Word Sense Induction for Machine Translation

Abstract

We have witnessed the research progress of machine translation from phrase/syntax-based to semantics-based and from single sentence-based to discourse and document-based. This talk presents our work of word sense-based translation model for statistical machine translation, which is one of semantics-based SMT research at word sense level. The sense in which a word is used determines the translation of the word. The talk begins with how to build a broad-coverage sense tagger based on a nonparametric Bayesian topic model that automatically learns sense clusters for words in the source language, and then focuses on the proposed word sense-based translation model that enables the decoder to select appropriate translations for source words according to the inferred senses for these words using maximum entropy classifiers. The talk ends with experiential results and some conclusions. To the best of our knowledge, this is the first attempt to empirically verify the positive impact of lexical semantics (word sense) on translation quality.

Speaker

Prof.

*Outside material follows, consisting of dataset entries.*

# Predictions of a model fitted to DFT for possibly hypothetical materials

Compound, Space group, Theory, Bulk resistivity × electron mean free path [×10⁻¹⁶ Ω m²]
orthorhombic HfB (hafnium monoboride), #62, ML-r2SCAN, 11.9
orthorhombic TiAl3Ga3P3Ru9, #65, ML-r2SCAN, 19.0
cubic ordered Ca3Al0.5Ga3.5Ag4, #225, ML-r2SCAN, 19.7
hexagonal yttrium thorium carbide Y3ThC2, #194, ML-r2SCAN, 29.5
Ga3Hg12Te5S9, Cm, ML-r²SCAN+rVV10, 106
orthorhombic W-Fe-Cu compound WFe2Cu, #47, ML-r2SCAN, 12.2
SrMn3SiSn3Ir3, P1, ML-r2SCAN, 34.1
cubic La-Ga-Sn-Bi compound La4GaSn3Bi8, #215, ML-r²SCAN+rVV10, 22.6
Fe2Cu2InO4Te2, I4/mmm, ML-r²SCAN+rVV10, 39.0
La3Ta4In2, C2/m, ML-r2SCAN, 23.0
orthorhombic Zr-Ti-Pt compound ZrTi2Pt, #63, ML-r2SCAN, 18.2
tetragonal niobium nickel silicide NbNi2Si, #139, ML-r2SCAN, 12.5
Formula, Symmetry, Theory, Cohesive energy [eV/atom]
tantalum aluminum carbide Ta5Al2C3, #166, ML-r2SCAN meta-GGA, 7.59
Zr2Al2CuBRh3, R-3m, ML-r2SCAN meta-GGA, 5.79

Min ZHANG
Distinguished Professor
Director of the Research Center for Human Language Technology
School of Computer Science and Technology
Soochow University, China

Date & Time

28 Jan 2016 (Thursday) 11:00 - 12:00

Venue

E11-3033 (University of Macau)

Organized by

Department of Computer and Information Science

Biography

Dr. Min Zhang, a distinguished professor, Director of the Research Center of Human Language Technology and Vice Dean of the school of computer science at Soochow University (China), received his Bachelor degree and Ph.D. degree in computer science from Harbin Institute of Technology (China) in 1991 and 1997, respectively. He worked in Academy and Industry from 1997-2013 at Singapore and South Korea. His current research interests include machine translation, natural language processing and big search. He has co-authored more than 150 papers in leading journals and conferences, and co-authored/co-edited 15 books published by Springer, IEEE CPS and COLIPS. He is an associated editor of IEEE T-ASLP and Acta Automatic Sinica. He was the recipient of several awards in China and oversea. He is the PI of three NSFC projects, including 1 for Distinguished Young Scholars, 1 Key Program and 1 General Program.